◆ ASSIGNMENT ◆
According to the text on continuous active learning in eDiscovery, which two labels did Catalyst use at its LegalTech 2012 panel session in place of "continuous" and "simple"?

◆ EXCERPT PROVIDED ◆
++++++

Thinking Through the Implications of CAL: Who Does the Training?

Before joining Catalyst in 2010, my entire academic and professional career revolved around basic research. I spent my time coming up with new and interesting algorithms, ways of improving document rankings and classification. However, in much of my research, it was not always clear which algorithms which may or may not have immediate application. It is not that the algorithms were not useful; they were. They just did not always have immediate application to a live, deployed system.

Since joining Catalyst, however, my research has become much more applied. I have come to discover that doesn’t just mean that the algorithms that I design have to be more narrowly focused on the existing task. It also means that I have to design those algorithms to be aware of the larger real world contexts in which those algorithms will be deployed and the limitations that may exist therein.

So it is with keen interest that I have been watching the eDiscovery world react to the recent (SIGIR 2014) paper from Maura Grossman and Gordon Cormack on the CAL (continuous active learning) protocol, Evaluation of Machine-Learning Protocols for Technology-Assisted Review in Electronic Discovery.

At Catalyst, we have been speaking publicly about the benefits of continuous learning every since our LegalTech 2012 panel session three years ago. At the time, we labeled the dimensions “dynamic” and “static,” rather than “continuous” and “simple.” But the idea is the same: Is your review protocol, and the algorithms used to support that protocol, primarily defined as a fixed, finite, ultimately static learning period, followed by batch contract review of the predicted top docs in which no learning takes place (simple learning)? Or is the algorithm capable of continuous updating, is it dynamically aware of every new document judgment that is made, no matter who makes it? And not only can it, but does it, use those judgments to improve?

Let’s be clear: Cormack and Grossman were talking to the e-discovery community about the benefits of the continuous mindset long before our continuous-based offerings came on the market. Some of Cormack’s earliest writings on this go back to 2009. [See, e.g., G. V. Cormack and M. Mojdeh, Machine learning for information retrieval: TREC 2009 Web, Relevance Feedback and Legal Tracks, The Eighteenth Text REtrieval Conference (TREC 2009)]. So we were not “first,” nor are we attempting to represent anything otherwise. But we have been doing it for long enough that it has given us the chance to reflect on some of the practical issues that arise when adopting the continuous approach.

++++++

◆ RECORDS SUPPLIED ◆
Computed values

At the r²SCAN level, a (110)-cut slab of CuGaNiRh (about 8 Å thick, with Ag for the outermost Cu) shows a work function of 4.8 eV.

At the mBEEF level, the (001) surface of CrRu3 in Pmmn (13.8 Å film) shows a work function of 4.7 eV.

According to HSE06, the (001) surface of Ti2V2C3 in C2/m (4.9 Å film) (remark: doubtful: a missing or small moment may come from starting with too little spin, or none) has a work function of 3.6 eV.

At the HSE06 level, a (001) slab of tetragonal Ir2Mo in I41/amd (11.5 Å film) shows a work function of 5.1 eV.

According to GGA-PBEsol, a (11-20) slab of hexagonal Co2La in P6/mmm (7.8 Å film) has a work function of 3.4 eV.

At the GGA-PBEsol level, a (110) slab of tetragonal InIr4Y5 in P4/mmm (9.4 Å film) shows a work function of 3.6 eV.

At the HISS+SOC level, the (100) surface of SrMg2PtGa in I4mm (4.4 Å film) shows a work function of 2.8 eV.

According to MS0, the (10-10) surface of TaMo5 in P-3m1 (15.5 Å film) has a work function of 4.0 eV.

According to EV93, a (110) slab of tetragonal MoNiPdPt in P4mm (3.8 Å film) has a work function of 4.2 eV.

At the v2-sregTM level, a (10-10) slab of hexagonal GaMg2 in P-62m (13.4 Å film) (remark: doubtful) shows a work function of 3.9 eV.

At the r2SCAN+D3(BJ) level, a (11-20) slab of trigonal Au2MgYZn2 in P-3m1 (8.9 Å film) shows a work function of 4.2 eV.

At the HSE06 level, a (010) slab of monoclinic Au4HfSc in C2/m (5.3 Å film) shows a work function of 4.1 eV.

According to HSE06, a (001) slab of orthorhombic Nb8Pd in Fmmm (20.6 Å film) has a work function of 4.6 eV.

At the r²SCAN level, a (100) slab of orthorhombic BiGaSr in Pnma (12.5 Å film) shows a work function of 3.9 eV.

At the rVV10 level, a sheet of As in P-3m1 (4 layers) shows a work function of 4.5 eV. Experiment gives As (R-3m) a work function of 3.75 eV (polycrystal, not well substantiated, photoelectric).

According to HISS, a (110) slab of tetragonal AuPt3Zn4 in P4/mmm (10.1 Å film) has a work function of 4.7 eV.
Simulation summary

Ti6In6P2N (C2/m, monoclinic) / r²SCAN / formation energy from the elements -0.72 eV per atom
Ta2WMoO11 (R3m, rhombohedral) / LDA (remark: doubtful: it includes the strain energy of another functional's geometry) / formation energy from the elements -2.70 eV per atom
Calculated properties

compound & symmetry & theory & remark & highest phonon wavenumber at q = 0 (without LO–TO splitting) [cm-1] \\
\hline
Ga$_{3}$B$_{2}$As$_{4}$Sb & Cm, monoclinic & PET-MAD-S 1.6 (machine-learned potential) & without LO-TO splitting & 596 \\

First-principles data

- CuIn (I4/m, no. 87): DFT (r2SCAN) formation energy 0.05 eV/atom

First-principles data

With DD-r2SCANH, we obtain for Sb substituting for Sn in MgTl2SnTe4 (I-42m) (1 in 4) a total magnetic moment per cell of 1 μB and a largest local magnetic moment (spin contribution) of 0.153 μB. With r2SCAN+D3(BJ)-ATM, we obtain for K substituting for Ti in TiO2-II (Pbcn) (1 in 8) a substitutional energy of 11.73 eV. With HSE06+D3(BJ), we obtain for Br substituting for S (site 1 of 3) in TeS (P1) (8.33% Br) a calculated widest band gap in the vicinity of the Fermi level of 0.481 eV and a calculated energy gap between occupied and unoccupied states of 0.000 eV. With DFT (r2SCAN), we obtain for the (001) surface of Nb2B3 (Cmcm) (9.3 Å film) a WF of 4.13 eV.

Calculated properties

| compound | space group | method | result |
|---|---|---|---|
| RbCeAuSe3 | Cmcm | r2SCAN+rVV10 | avg. Bader vol. (Rb) 27.2 Å3; avg. Bader vol. (Ce) 19.1 Å3; avg. Bader vol. (Au) 24.1 Å3; avg. Bader vol. (Se) 32.9 Å3 |
| ordered BaIn0.5Ga1.5Ge2 | P-4m2 | r²SCAN | avg. Bader vol. (Ba) 26.6 Å3; avg. Bader vol. (In) 24.0 Å3; avg. Bader vol. (Ga) 20.1 Å3; avg. Bader vol. (Ge) 25.7 Å3 |
| La2Pt4AgGa3 | P-4m2 | r²SCAN | avg. Bader vol. (La) 20.9 Å3; avg. Bader vol. (Pt) 23.5 Å3; avg. Bader vol. (Ag) 18.6 Å3; avg. Bader vol. (Ga) 14.4 Å3 |
| Sc6As5S | C2/m | r²SCAN | avg. Bader vol. (Sc) 11.0 Å3; avg. Bader vol. (As) 29.6 Å3; avg. Bader vol. (S) 26.5 Å3 |
| BaPd4Si4 | I4/m | r²SCAN | avg. Bader vol. (Ba) 26.5 Å3; avg. Bader vol. (Pd) 21.0 Å3; avg. Bader vol. (Si) 13.6 Å3 |
| Ca6NiSb2 | P-62m | r2SCAN+rVV10 | avg. Bader vol. (Ca) 17.0 Å3; avg. Bader vol. (Ni) 54.3 Å3; avg. Bader vol. (Sb) 54.0 Å3 |
| Ba2CuSnS5 | Cmc21 | r2SCAN+rVV10 | avg. Bader vol. (Ba) 25.7 Å3; avg. Bader vol. (Cu) 13.8 Å3; avg. Bader vol. (Sn) 15.4 Å3; avg. Bader vol. (S) 28.9 Å3 |
| La5PtAu2 | Pbam | r²SCAN | avg. Bader vol. (La) 25.9 Å3; avg. Bader vol. (Pt) 35.3 Å3; avg. Bader vol. (Au) 36.8 Å3 |
| YCu8Al4 | I4/mmm | r²SCAN | avg. Bader vol. (Y) 14.7 Å3; avg. Bader vol. (Cu) 16.3 Å3; avg. Bader vol. (Al) 9.0 Å3 |
| Sc2MgIn2 | P4/mbm | r²SCAN | avg. Bader vol. (Sc) 14.2 Å3; avg. Bader vol. (Mg) 10.5 Å3; avg. Bader vol. (In) 39.2 Å3 |
| Ba2Pd4InBi3 | P-4m2 | r2SCAN+rVV10 | avg. Bader vol. (Ba) 26.9 Å3; avg. Bader vol. (Pd) 23.5 Å3; avg. Bader vol. (In) 23.1 Å3; avg. Bader vol. (Bi) 28.1 Å3 |
| Y5PtBi2 | Pnma | r2SCAN+rVV10 | avg. Bader vol. (Y) 19.2 Å3; avg. Bader vol. (Pt) 41.1 Å3; avg. Bader vol. (Bi) 43.5 Å3 |
| CoSn2 | C2/m | r²SCAN | avg. Bader vol. (Co) 13.9 Å3; avg. Bader vol. (Sn) 23.6 Å3 |
| Sr2Al2Ge3 | C2/m | r²SCAN | avg. Bader vol. (Sr) 20.2 Å3; avg. Bader vol. (Al) 10.7 Å3; avg. Bader vol. (Ge) 37.9 Å3 |
| K3TiOF5 | Cm | r²SCAN | avg. Bader vol. (K) 19.7 Å3; avg. Bader vol. (Ti) 6.8 Å3; avg. Bader vol. (O) 18.4 Å3; avg. Bader vol. (F) 16.1 Å3 |
| Cu2MgSnSe4 | P-42m | r²SCAN | avg. Bader vol. (Cu) 15.6 Å3; avg. Bader vol. (Mg) 6.8 Å3; avg. Bader vol. (Sn) 22.2 Å3; avg. Bader vol. (Se) 32.9 Å3 |
| Ba5Sm8Mn4O21 | I4/m | r2SCAN+U | avg. Bader vol. (Ba) 24.1 Å3; avg. Bader vol. (Sm) 15.0 Å3; avg. Bader vol. (Mn) 10.4 Å3; avg. Bader vol. (O) 14.3 Å3 |
| Rb3Mg2PaSe6 | C2/m | r2SCAN+rVV10 | avg. Bader vol. (Rb) 27.6 Å3; avg. Bader vol. (Mg) 6.4 Å3; avg. Bader vol. (Pa) 19.9 Å3; avg. Bader vol. (Se) 37.5 Å3 |
| Ti3Mo2Pd | P4/mmm | r²SCAN | avg. Bader vol. (Ti) 10.4 Å3; avg. Bader vol. (Mo) 20.8 Å3; avg. Bader vol. (Pd) 21.2 Å3 |
| RbLiZn2O3 | P42/mnm | r²SCAN | avg. Bader vol. (Rb) 22.1 Å3; avg. Bader vol. (Li) 2.7 Å3; avg. Bader vol. (Zn) 10.8 Å3; avg. Bader vol. (O) 14.8 Å3 |
| Sc4HfN4 | I4/m | r²SCAN | avg. Bader vol. (Sc) 9.7 Å3; avg. Bader vol. (Hf) 20.1 Å3; avg. Bader vol. (N) 14.1 Å3 |
| Ca2Pd12Si7 | P-3 | r²SCAN | avg. Bader vol. (Ca) 12.8 Å3; avg. Bader vol. (Pd) 17.6 Å3; avg. Bader vol. (Si) 13.0 Å3 |
| Rb2MnCl4 | I4/mmm | r2SCAN+U+rVV10 | avg. Bader vol. (Rb) 28.3 Å3; avg. Bader vol. (Mn) 10.9 Å3; avg. Bader vol. (Cl) 32.4 Å3 |
| C17H12O5 | P-1 | r2SCAN+rVV10 | avg. Bader vol. (C) 9.4 Å3; avg. Bader vol. (H) 6.1 Å3; avg. Bader vol. (O) 15.8 Å3 |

Calculated properties

| compound | space group | theory | remark | result |
|---|---|---|---|---|
| PbGeSi₁₀ | P1, no. 1 | DFT (PBEsol) | doubtful: the k-mesh, or the interpolation on it, may be too coarse | length of lattice vector a 3.927 Å; b lattice parameter 7.872 Å; lattice parameter c 8.805 Å; average distance from Pb to its 4 nearest neighbors 2.582 Å |
| Au4CoCuSn2 | I4mm | SevenNet-l3i5 (machine-learned potential) | - | ΔE_f 0.07 eV/atom |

DFT results

AgVP2Se6 (space group P1)
functional: r2SCAN+rVV10
hole effective mass at 21° from the b axis: 0.71 m0
hole mass 17° off the c-axis: 1.2 m0
hole effective mass mh* at 21° from the (100) normal: 3.3 m0

Bi6Zn3Fe4O24 (space group P-1)
functional: r2SCAN+U
hole mass along an axis tilted 15° from [011̄]: 5.7 m0
hole effective mass mh* at 6° from the (100) normal: 12 m0
hole mass along an axis tilted 7° from [011]: 16 m0

SrTe₂O₅ (space group P2₁/c)
functional: r2SCAN meta-GGA
hole mass 2° off the c-axis: 4.0 m0
hole effective mass along b: 6.7 m0
hole effective mass mh* at 2° from the (100) normal: 7.9 m0

C₁₉H₁₃ClN₂O₂ (space group P1̄)
functional: r2SCAN+rVV10
mh* (7° from b*): 10 m0
hole eff. mass (5° from a): 34 m0

PbIn₂I₈ (space group C2/m)
functional: r2SCAN+rVV10
hole effective mass along b: 1.2 m0
[101̄] hole mass: 1.9 m0
m* of holes at 24° from the normal to (001): 2.6 m0

K2PuTiTe4 (space group P2/m)
functional: r2SCAN+rVV10
a-axis hole effective mass: 0.17 m0
hole effective mass along b: 0.38 m0
hole effective mass perpendicular to the ab plane: 2.8 m0

Zr₂Ir₂BiAs (space group Pm)
functional: r2SCAN meta-GGA
hole effective mass along b: 0.36 m0
hole effective mass mh* at 18° from the (100) normal: 0.57 m0
hole mass 18° off the c-axis: 1.1 m0

RbKLi₂Te₂ (space group P4mm)
functional: r2SCAN+rVV10
hole eff. mass (ab plane): 0.75 m0
hole mass parallel to the c-axis: 41 m0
Computed values

GaAl3B2P6 [Pm, monoclinic] | PW91 (remark: doubtful: it includes the strain energy of another functional's geometry) | formation energy per atom -0.34 eV per atom
cerussite (PbCO3) | MACE-MPA-0 (machine-learned potential) | formation energy per atom -1.58 eV per atom; vs experiment: formation enthalpy -700 kJ/mol (cerussite, 298 K)
YOI [P4/nmm, tetragonal] | vdW-DF-C09 | formation energy per atom -3.17 eV per atom
MnP-type PdGe [Pnma] | LDA | formation energy per atom -0.52 eV per atom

DFT results

Task: estimate the r2SCAN on HSE06 geometries result for a Cu-for-Al substitution in α-Al₂O₃ [R3̄c] (charge 0, spin 1, about C3 symmetry, nucleus: Al with 6 O at 1.84 to 1.98 Å, 3.24 Å from the atom with the most spin, mean of 3 alike) (remark: the isotropic part lacks core polarization).
Answer: ²⁷Al isotropic hyperfine coupling constant -1.80 MHz and ²⁷Al anisotropic hyperfine constant b (A∥ = a + 2b) 0.46 MHz

Q: What does PBEsol on HSE06 geometries give for a N vacancy defect in wurtzite AlN [P6₃mc] (charge 0, spin 1/2, about Cs symmetry, nucleus: Al with 4 N at 1.88 to 1.90 Å, 5.89 Å from the atom with the most spin, mean of 2 alike) (remark: the isotropic part lacks core polarization)?
A: The ²⁷Al isotropic hyperfine coupling constant is 10.5 MHz and the ²⁷Al anisotropic hyperfine constant b (A∥ = a + 2b) is 1.08 MHz.

Task: estimate the DD-PBE0 on HSE06 geometries result for Al on a lattice site neighboring Ga on a lattice site in diamond cubic Si [Fd3̄m] (charge -1, spin 1/2, about C3v symmetry, nucleus: Al with 3 Si at 2.41 Å and 1 Ga at 2.60 Å, part of the defect, 2.6 Å from the atom with the most spin) (remark: the isotropic part lacks core polarization).
Answer: ²⁷Al isotropic hyperfine coupling constant 48.0 MHz and ²⁷Al anisotropic hyperfine constant b (A∥ = a + 2b) 28.3 MHz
Calculated properties

| Compound | Symmetry | Functional | Result |
|---|---|---|---|
| K2O9Si4 | P-1 | r2SCAN meta-GGA | energy separation ΔE to the next valence band 0.01 eV |
| K2NiVS4 | Fddd | r2SCAN+rVV10 | average partial charge on potassium by Bader partitioning 0.84 e; average partial charge on nickel by Bader partitioning 0.51 e; average partial charge on vanadium by Bader partitioning 1.53 e; average partial charge on sulfur by Bader partitioning -0.93 e |
| ordered Ba1.5Ca0.5Zn | P4mm | r2SCAN meta-GGA | average partial charge on barium by Bader partitioning 0.76 e; average partial charge on calcium by Bader partitioning 0.90 e; average partial charge on zinc by Bader partitioning -1.59 e |
| KO3P | P2_1/c | r2SCAN meta-GGA | theoretical bandgap 5.9 eV |
| Al4Mo2Yb | I4/mmm | r2SCAN meta-GGA | Re ε_r at 633 nm wavelength 3.3; imaginary dielectric function ε_2(633 nm) 18 |
| AlPd2SrZn | I-4m2 | r2SCAN meta-GGA | small-sphere absorption in water over the 400–700 nm range 30 μm²/μm³; small-sphere absorption in water over the 700–1350 nm range 3.6 μm²/μm³ |
| Ga4Pr9 | I4/m | r2SCAN meta-GGA | average partial charge on praseodymium by Bader partitioning 0.82 e; average partial charge on gallium by Bader partitioning -1.81 e |
| AlGeW | F222 | r2SCAN meta-GGA | DOS at the Fermi level 0.42 per eV per atom |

Within DFT (PBEsol), Pb substituting for Zr (14-fold site) in Zr3AlN (Cmcm) (8.33% Pb) is found to have an electronic DOS in a window of about ±0.4 eV centered on the Fermi energy of 0.575 states/eV per atom.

NaYS2 (R-3m) by r²SCAN → static dielectric constant 12.2
GaLa5Te8 (I-4) by r2SCAN and r2SCAN+rVV10 → static dielectric constant 32.0
CdMgO2 (R-3m) by r²SCAN → static dielectric constant 14.4
VCuAg2Te4 (P-42m) by r2SCAN and r2SCAN+rVV10 → static dielectric constant 10.0
Cr2CaO4 (Pmmn) by r2SCAN+U and HSE06 → static dielectric constant 9.5
Sr2MgGe2O7 (P-421m) by r²SCAN → static dielectric constant 8.8 [experiment: static permittivity = 8.56 (polycrystal, microwave dielectric measurement)]
LaY15O24 (C2) by r²SCAN → static dielectric constant 13.1
CuGaS2O8 (C2/m) by r²SCAN → static dielectric constant 6.7
Sr3BaSi2 (Pmc21) by r²SCAN → static dielectric constant 29.3
GaMnYO5 (Pbam) by r2SCAN+U and HSE06 → static dielectric constant 13.2
B6O (Cmcm) by r²SCAN → static dielectric constant 6.3
huntite-type YCr3B4O12 by r2SCAN+U and HSE06 → static dielectric constant 10.0
V5TlS8 (Cm) by r2SCAN and PBEsol+U → static dielectric constant 29.9
CsC3ON3 (P21/c) by r²SCAN → static dielectric constant 5.1
matlockite-type PbIF by r2SCAN and r2SCAN+rVV10 → static dielectric constant 42.2
TlH2PO3 (Pna21) by r²SCAN → static dielectric constant 8.2
LuTlS2 (R-3m) by r²SCAN → static dielectric constant 24.3
α-BeCl2 by r2SCAN and r2SCAN+rVV10 → static dielectric constant 3.6
Cr2CaBa2O6 (I4/mmm) by r2SCAN+U and HSE06 → static dielectric constant 17.0
HgAu2F8 (P4/mcc) by r²SCAN → static dielectric constant 5.3
BiLuO4 (P2/c) by r²SCAN → static dielectric constant 47.7
rhombohedral perovskite CsGeCl3 by r2SCAN and r2SCAN+rVV10 → static dielectric constant 11.0
HfS3 (P21/m) by r2SCAN and r2SCAN+rVV10 → static dielectric constant 10.0
K2Ga2O(BO3)2 (P321) by r²SCAN → static dielectric constant 7.1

++++++

◆ OUTPUT FOR THIS TASK ◆
"Dynamic" and "static."